On Tue, Mar 05, 2002 at 05:03:16PM -0500, Jeff Trawick wrote:
> > >   axe the entry on graceful restart problems with worker
> > >   
> > >   I was too stupid to read the code to determine that the accept mutex
> > >   failure log messages were harmless and not indicative of a real problem.
> > >   
> > >   I'll try to understand the conditions where I'm seeing connections
> > >   dropped.
> > 
> > I suspect these are one and the same problem. 
> 
> What do you mean by "these"?

I was referring to the dropped connections and the errors on mutex acquire.
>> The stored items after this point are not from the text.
CoTi (#221) ((001) in-plane biaxial strain of -4.5%) was studied in LDA (remark: doubtful), where its calculated energy gap equals 0.0 eV. In the lab, unstrained CoTi (Pm-3m) shows a band gap of 0 eV (a metal, no gap). ZrTe (#225) was studied in PBEsol, where its calculated energy gap equals 0.0 eV. Within HSE06@PBE, CdMg2Cl6 (#12) is found to have a calculated energy gap of 5.5 eV. Within GW (G0W0 from PBE), rutile MgF2 (P42/mnm) (+1.6% uniaxial strain along [110], other dimensions held) is found to have a calculated energy gap of 11.0 eV. Experimentally, unstrained MgF2 (P42/mnm) has a band gap of 12.4 eV (reflectance). MoSSe (#164) was studied in LDA, where its calculated energy gap equals 0.7 eV. Experiment gives MoSSe (Janus 1H monolayer, P3m1) an optical gap of 1.75 eV (monolayer, 77 K, photoluminescence). Sc2Cl3Br3 (#6) was studied in PBE, where its calculated energy gap equals 2.4 eV. Ti3HfO8 (#71) (+2% [010] uniaxial strain) was studied in PBE, where its calculated energy gap equals 2.0 eV. Within LDA, GaCu2ScO4 (#164) (-1.6% [0001] uniaxial strain) is found to have a calculated energy gap of 1.0 eV. SnSi2C3 (I-4m2) (+2.4% biaxial strain in the (001) plane) was studied in PBE+D3(BJ), where its calculated energy gap equals 1.4 eV. Pb2AsTaO6 (#38) was studied in revPBE, where its calculated energy gap equals 0.9 eV. TaScO4 (#115) (same cell size and shape as YTaO4) was studied in HSE06, where its calculated energy gap equals 4.1 eV. B6P (#166) was studied in GLLB-SC, where its calculated energy gap equals 3.6 eV. As measured, it has a band gap of 3.35 eV.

At the DFT-LDA level, Mo2N3TiZr6 [C2/m] (remark: doubtful: it includes the strain energy of another functional's geometry) shows a mixing enthalpy with respect to Immm MoZr2N and Immm TiZr2N of -22.82 meV per atom.

Experimentally, AlSb (F-43m) has a bulk modulus of 59.2 GPa (298 K, adiabatic). At the AFQMC level, B3 AlSb shows an incompressibility of 62 GPa.

At the DD-RSH-CAM level, Br5Cs2IZr [I4mm] shows a calculated smallest valence-to-conduction band gap at the same k-point of 4.954 eV.

Measurements on BiNbO4 (P-1) find a volume of 13.55 Å³/atom (diffraction). At the DFT (PBEsol) level, BiNbO4 [Pbcn] shows an atomic volume of 14.0 A^3/atom.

MACE-MPA-0 (machine-learned potential) run on Ti8Mo2NiPt (I4/mmm) (remark: doubtful: the cell and its end members may not have kept one structure) finished: energy of mixing from Ti4MoNi and Ti4MoPt in the P4/mmm structure = -2.687 meV/atom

Calculated properties

KLiSn₂Cl₆ in P1, triclinic / r2SCAN+rVV10 / formation energy per atom: -1.59 eV per atom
Computed values

Calculations on the (100) LaAu₂Ag₂ surface (I4/mmm) (6.0 Å thin film) with r²SCAN yield a mean NN distance of 2.832 Å, an extent of the slab's atomic coordinates along the surface normal of 3.941 Å and a shortest nearest-neighbor distance of 2.728 Å. Calculations on a N atom occupying a Si lattice site (N_Si) (site 1 of 4) in Ge₃Si (P3m1) (1-in-12 replacement) with r²SCAN yield a lattice constant a of 3.926 Å, a lattice constant c of 25.79 Å, an average distance from the dopant site to its 4 nearest neighbors of 2.081 Å and a volumetric strain based on volume per atom of -2.389 %.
TaTiN2 (space group Amm2, no. 38) | vdW-DF-cx (remark: doubtful: it includes the strain energy of another functional's geometry) | formation energy -1.71 eV per atom
B3AlN2P2 (space group P3m1) | MACE-MPA-0 (machine-learned potential) | formation energy -0.50 eV per atom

Calculated properties

[PBE+D3(BJ)] Sc2F3Br3 (R3): calculated lowest direct bandgap = 3.166 eV
[PET-OMat-S (machine-learned potential)] SnNiAg2 (Pmn2_1): V/N = 17.0 Å3/atom
[LDA] rhombohedral Bi2Se3, ultrathin sheet, 1L: E_vac − E_CBM = 5.35 eV
[HSE06@PBE] scheelite-type ZrSiO4, (001) slab, film thickness 5.3 Å: calculated E_gap = 6.12 eV [experiment: bulk ZrSiO4 (I41/amd): band gap 7.1 eV (estimate from synchrotron-excited luminescence spectra)]
[PBE] Pt2Ir (Immm), (001) slab, film thickness 4.2 Å: γ_surf = 2.01 J m⁻²
[PBE] CdZnMg10O12 (P-1): mean Cd–neighbor distance (6 nearest neighbors) = 2.271 angstrom
[PBEsol] GeSi2N4 (P21/m), (010) surface, 7.4 Å film: calculated E_gap = 0.99 eV
[r2SCAN] Mn2BaP2 (I4/mmm), (101) slab, film thickness 10.8 Å (remark: doubtful: it includes the strain energy of another functional's geometry): γ_surf = 1.01 J m⁻²
[r2SCAN] W3NbTe4Se4, ultrathin sheet: vacuum work function = 5.18 eV
[rev-vdW-DF2] SnGeSeTe (Pmc2_1): lattice parameter a = 4.143 angstrom, unit-cell parameter b = 4.732 angstrom, c-axis length = 11.47 angstrom, ρ = 5.878 g/cc, nearest-neighbor distance averaged over all atoms = 2.728 angstrom, average spacing between neighboring layers = 5.734 angstrom
[vdW-DF-cx] Al2NiRu (P4/mmm): DOS within ~0.2 eV of EF = 0.350 states/eV per atom, avg. Fermi velocity vF = 5.338 10⁵ m/s
[PBE] MoN (P63/mmc), neutral Mo vacancy (site 1 of 2), 32-atom cell: DOS within ~0.4 eV of EF = 0.397 states/eV per atom
[PBE] face-centered cubic Hf, (110) slab, film thickness 18.7 Å: DOS within ~0.2 eV of EF = 1.365 states/eV per atom
[HSE06@PBE] CdHg2Zn3Se6 (Cm), (010) surface, 19.0 Å film: calculated lowest direct bandgap = 1.347 eV
[rev-vdW-DF2] GeBi2Te4 (R3m), ultrathin sheet, 2L (remark: doubtful): vacuum work function = 5.44 eV
[PET-OMAD-S (machine-learned potential)] ZrNbCN (P3m1): V/N = 11.4 Å3/atom
[PBEsol] MgGeP2 (I-42d), (110) slab, film thickness 4.1 Å: E_vac − E_CBM = 4.31 eV
[PBE] SnSeTe, As substituting for Se in a sheet, 25% As (remark: doubtful): vacuum work function = 5.01 eV
[r2SCAN] NbTaLi2O6 (R3): mixing energy relative to LiNbO3 and LiTaO3 in the R3c structure = 2.105 meV atom⁻¹
[WC] SnIn, (010)-oriented film, ~10 Å thick ({110} of the parent cubic lattice), outermost In replaced by Tl (remark: doubtful): DOS within ~0.2 eV of EF = 0.546 states/eV per atom
[LDA] GeSiN2O (P2_1), B_Si center, 16.7% B substitution: calculated width of the largest electronic gap close to EF = 3.733 eV, calculated HOMO-LUMO gap = 0.060 eV
[PBEsol] NbTiBa2O6 (P4/mmm): V/N = 13.1 Å3/atom
[r2SCAN] TiSiO4 (Cmmm), (010) slab, film thickness 12.6 Å: E_vac − E_CBM = 6.48 eV
[PBE] Sn2In3 (C2/m), (110) slab, film thickness 13.8 Å: nearest-neighbor distance averaged over all atoms = 3.079 angstrom, geometric slab thickness excluding atomic radii = 10.90 angstrom, minimum interatomic distance = 3.057 angstrom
DFT results

When tetragonal dibarium stannate in I4/mmm is calculated with r²SCAN, the theoretical band gap is 3.06 eV. When rhombohedral ordered Sn$_{0.2}$Si$_{0.8}$C in R3m (+4.5% shear, axes [1$\bar{1}$00] and [0001]) is calculated with PBE, the theoretical band gap is 0.94 eV. When monoclinic InGa$_2$Al$_3$N$_6$ in Cm (P = 8 GPa) is calculated with r²SCAN, the theoretical band gap is 2.67 eV. When tetragonal CsInClBr in P4mm is calculated with GW (G0W0 from PBE), the theoretical band gap is 4.11 eV. When tetragonal Hf$_2$TaC$_3$ in I4/mmm is calculated with PBEsol, the theoretical band gap is 0.00 eV. When tetragonal tellurium(II) bromide in P4$_2$/mnm (in the TeI$_2$ lattice) is calculated with HSE06, the theoretical band gap is 1.14 eV. We ran HSE03 on a two-dimensional crystal of CuAlI$_4$ and found that its theoretical band gap is 1.38 eV. When tetragonal ordered Mg$_{0.5}$Cd$_{0.5}$Se in I$\bar{4}$2d is calculated with WC, the theoretical band gap is 1.46 eV.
First-principles data

formula & system & method & remark & result \\
\hline
gas-phase dissociative electron attachment e⁻ + SiMe(OMe)3 → Si(OMe)3⁻ + CH3 & - & CCSD(T)//ωB97X-D3(BJ) & not checked against measurements & E$_{th}$ (thermochemical, 0 K) 2.72 eV \\
[BiCl$_{4}$(H$_{2}$O)$_{2}$]⁻ dissolved in water & octahedral, singlet & B3LYP-D4/C-PCM with no outer waters & - & harmonic frequency of the highest-energy normal mode 3824 cm-1 \\
unmodified molybdenum (110) & ordered monolayer of the amine C12H27N (R-NH2 → RNH2*, R = dodecyl), 4.09 molecules per nm², 2 per cell & rev-vdW-DF2 & this kind of calculation missed its lab check; such tilts were far too large & mean chain tilt from the substrate normal 46 degrees \\
bare W(110) slab & Mo(CO)6 adsorbed on a full inhibitor layer of thiophene (bound by thiophene → C4H4S*; 2.7 per nm²), 1.48 nm² cell & optB88-vdW//r2SCAN+rVV10 & not checked against measurements & non-dissociative adsorption energy (negative if bound) -0.70 eV \\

Simulation summary

1. TaVN2 in Imm2, on the lattice of TaNbN2: DFT (PBE) density of states within about 0.2 eV of the Fermi level 0.094 states/eV per atom
2. 1T-PtTe2: DFT-LDA density of states within about 0.2 eV of the Fermi level 0.412 states/eV per atom, mean Fermi velocity 5.874 10⁵ m/s, Drude plasma energy (mean over directions) 5.066 eV, Drude plasma energy (in the basal plane) 5.271 eV, Drude plasma energy (along c) 4.630 eV, resistivity times mean free path, ρλ (mean over directions) 14.79 10⁻¹⁶ Ω m²; vs observed: plasma energy 3.43 eV (in the basal plane, 10 K, Drude-Lorentz fit to infrared conductivity), plasma energy 3.43 eV (in the basal plane, at 10 K, from infrared reflectivity, on a single crystal)
3. SnMn2S4 in Cmmm: WC (remark: doubtful) density of states within about 0.2 eV of the Fermi level 0.082 states/eV per atom
4. NiCoFe in P3m1, +1% uniaxial strain along [0001]: DFT (PBEsol) density of states within about 0.2 eV of the Fermi level 1.239 states/eV per atom, mean Fermi velocity 2.471 10⁵ m/s, spin polarisation near the Fermi level -61.65 %, largest spin moment on one atom 2.355 μB, energy relative to the unstrained cell 0.892 meV/atom, uniaxial stress, positive in tension 3.379 GPa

## Al4Np [#15], Zn-on-Al substitution (Zn_Al) (12-fold site), 1 of 24 replaced
MACE-MPA-0 (machine-learned potential) results
remark: not the ground state
substitution energy: 0.33 eV

## Al2CuMo5 [#115], neutral antisite Mo on the Cu sublattice (Mo_Cu), 32-atom cell, chemical potentials of the pure elements
hybrid DFT (HSE06) results
remark: doubtful: it includes the strain energy of another functional's geometry
formation energy: -1.74 eV

## Nb6O [C2/m], F substituting for O, 1 in 4
DFT (r2SCAN) results
lattice constant a: 4.896 Å
lattice constant b: 9.711 Å
lattice constant c: 4.893 Å
mean distance from the doped site to its 6 nearest neighbours: 2.265 Å
change in volume per atom: 0.543 %

## Ga12ZrSc3 [#123], neutral Ga vacancy (V_Ga) (site 2 of 5), 32-atom cell, chemical potentials of the pure elements
r2SCAN+rVV10 results
remark: doubtful
formation energy: 0.66 eV

## Al2Si2O7 [#12]
rigid-ion Morse (force field) results
remark: doubtful: it relaxed to a cell whose proportions differ from the given one's by over 8%; without LO-TO splitting
highest zone-center phonon frequency: 1079 cm-1

## ordered AlTa0.5Nb0.5O4 [#8]
DFT (r2SCAN) results
mean distance from Al to its 6 nearest neighbours: 1.911 Å

## RhFeTa4 [#124], (101) slab, 5.9-Å-thick slab
DFT (PBEsol) results
density of states within about 0.2 eV of the Fermi level: 1.116 states/eV per atom

## ordered Hg0.5Zn0.5Se [#122], (110) slab, 6.3-Å-thick slab
hybrid DFT (HSE06) results
computed band gap: 2.06 eV

## NbSiSe [#129], nanosheet, layer count 1
r2SCAN+D3(BJ) results
density of states within about 0.2 eV of the Fermi level: 0.365 states/eV per atom

## Cs2NiBrCl5 [I4mm], I substituting for Cl (site 1 of 2), 5% I
DFT (r2SCAN) results
lattice constant a: 7.455 Å
lattice constant c: 9.912 Å
mean distance from the doped site to its nearest neighbour: 2.620 Å
change in volume per atom: 1.275 %

## GaBSi4P2 [#82]
DFT (PBEsol) results
bulk modulus: 101 GPa

## Na5H4F [#12]
hybrid DFT (HSE06) results
computed smallest direct gap: 5.606 eV

## auricupride (Cu3Au), Mg-on-Cu substitution (Mg_Cu), x_Mg = 16.7%
r2SCAN+D3(BJ) results
density of states within about 0.4 eV of the Fermi level: 0.288 states/eV per atom

## ZrSrSb2O8 [#65]
DFT (PBEsol) results
bulk modulus: 161 GPa

## A15 RhCr3, Ca-on-Cr substitution (Ca_Cr), 1 of 24 replaced
DFT (PBEsol) results
remark: doubtful: the cells may differ in a second way, such as a distortion that only some of them made, so their differences needn't come from the stated change
substitution energy: 3.10 eV

## Co2TiSe3 [#11], neutral Li at an interstitial site (Li_i), 24-atom cell, chemical potentials of the pure elements
r2SCAN+rVV10 results
formation energy: -1.68 eV

## VTiO4 [#12], (001) slab, 18.5-Å-thick slab
AM05 results
work function: 5.02 eV

## ordered Ga0.25Al0.75P0.25Sb0.75 [#160]
r2SCAN+rVV10 results
formation energy: -0.25 eV/atom

## Mg3Ba2Si4 [#2], Ga-on-Si substitution (Ga_Si) (site 2 of 4), 1 of 16 replaced
DFT (r2SCAN) results
density of states within about 0.4 eV of the Fermi level: 0.228 states/eV per atom

## Al4Ga3N7 [#166]
DFT (PBEsol) results
formation energy: -0.83 eV/atom

## Al2Ga2Mn3, film, in (100) orientation,, ≈8-Å-thick layer, indices in the ordered crystal's lattice basis
DFT (r2SCAN) results
remark: doubtful
work function: 4.60 eV

## PbGe2Br6 [#166], neutral interstitial Ge (Ge_i), periodic cell with 36 atoms
r2SCAN+rVV10 results
largest shift of a host atom: 1.384 Å

## Sc3MgS [#221], Mn-on-Mg substitution (Mn_Mg), 1 of 8 replaced
hybrid DFT (HSE06) results
remark: doubtful
substitution energy: 0.34 eV

## PdRb2SSe [#44], (100) slab, 3.7-Å-thick slab
hybrid DFT (HSE06) results
ionization energy: 4.20 eV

* K2AgCoH6 in P-3m1, (11-20) surface, 11.2 Å film: optB88-vdW (remark: doubtful: it includes the strain energy of another functional's geometry) surface energy γ 0.47 J/m2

> >                              When we get a failure
> > while trying to acquire a mutex it probably means that the mutex was
> > already destroyed. Is it possible that we also destroyed the fdqueue
> > while there were connections waiting to be picked up by a worker?
> 
> worker threads exit as soon as workers_may_exit is set...  I don't see
> any logic to make sure we don't lose any accepted connections (stuff
> in the queue)
> 
> so yes, it looks normal to destroy worker_queue without looking to see
> if any accepted connections are in the queue
> 
> Once the listener thread realizes that we're terminating and it will
> no longer call accept, it needs some way to trigger an error on the
> queue so that once the last connection is dequeued by a worker thread
> subsequent pop operations fail in a way that worker treads know they
> should exit.  And instead of exiting as soon as workers_may_exit is
> set, worker threads should exit once they get the magic queue-is-dead
> error from a pop operation.

I would agree that this is a limitation of the current fdqueue logic
and that it is a bug. I had some code that did something similiar to
what you were talking about, but it was related to a different worker
implementtion variant. If I get some time I'll try to take a look.